■ Given passage

Input: board = [["A","B","C","E"],["S","F","C","S"],["A","D","E","E"]], word = "ABCCED"
Output: true

Example 2:

Input: board = [["A","B","C","E"],["S","F","C","S"],["A","D","E","E"]], word = "SEE"
Output: true

Example 3:

Input: board = [["A","B","C","E"],["S","F","C","S"],["A","D","E","E"]], word = "ABCB"
Output: false

Constraints:

m == board.length
n = board[i].length
1 <= m, n <= 200
1 <= word.length <= 10³
board and word consists only of lowercase and uppercase English letters.

Rust Solution

struct Solution;

impl Solution {
    fn exist(board: Vec<Vec<char>>, word: String) -> bool {
        if let Some(mut word_search) = WordSearch::new(board, word) {
            word_search.exist()

■ Task prompt
According to the word search problem text, what is the output when the word is "ABCB"?

■ Collected data

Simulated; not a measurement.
{"formula": "PtTe2Se2", "space_group": "C2/m", "property": "electric field gradients and quadrupole couplings", "method": {"name": "r²SCAN+rVV10", "program": "dft", "known_error": "In our tests on 74 crystals, 83 quadrupole couplings of various elements lay typically 10% from the measured ones, and within 25% four times in five, though small ones can be far off."}, "notes": ["The gradients are for atoms at rest. Vzz is the tensor's principal value of largest size.", "Spin–orbit coupling is left out, which can move the gradients at and beside Pt and Te. In our tests it moved some heavy elements' by next to nothing, and Bi's in Bi₂Se₃ by over half."], "caution": "Some of these results are doubtful; see the notes after them.", "values": {"sites": {"Pt": {"Vzz_1e21_V_per_m2": null}, "Te": {"Vzz_1e21_V_per_m2": 42.9, "asymmetry": 0.84}, "Se": {"Vzz_1e21_V_per_m2": -38.5, "asymmetry": 0.86, "Vzz_axis": "along b"}}}, "structure": {"cell": {"a": 10.241, "b": 4.052, "c": 6.678, "beta": 94.61}, "sites": [["Pt", "2a", 0, 0, 0], ["Te", "4i", 0.3948, 0, 0.7749], ["Se", "4i", 0.1496, 0, 0.7183]], "relaxed_in": "r²SCAN+rVV10", "starting_structure": "a calculated one from the Alexandria database"}, "ground_state": {"method": "r²SCAN+rVV10", "program": "dft", "energy_above_hull_meV_per_atom": 105, "magnetic_order": "none"}, "notes_on_the_results": {"notes": ["In 10²¹ V/m², Vzz comes out as +7.89 (asymmetry 0.12) at Pt. That isn't given as a value, since it's what is left of large parts that cancel, on which our codes have disagreed.", "By Löwdin's projections, Se's p orbital along the axis of Vzz holds 1.77 electrons, and the two across it 1.32 each on average. These counts move charge from anions to cations, so they compare only between sites with like neighbours, and to about 0.03 electron. In our tests such counts followed large changes of a gradient, but not always those of about 10%.", "At Te, a coarser mesh of k-points may change the gradient by up to a quarter, or by 0.04 × 10²¹ V/m² where it is small.", "Where the asymmetry is near 1, Vzz's sign and axis say little."]}, "run_times": {"this_property": ["r²SCAN+rVV10 single point with electric field gradients, 2 runs (5 atoms): 10 s (1,470 k-points) and 34 s (2,916 k-points) on 16 vCPUs.", "r²SCAN+rVV10 single point (5 atoms, 750 k-points): 12 s on 16 vCPUs (AMD EPYC).", "Together these used 15 vCPU-minutes."]}}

■ Solved problem
false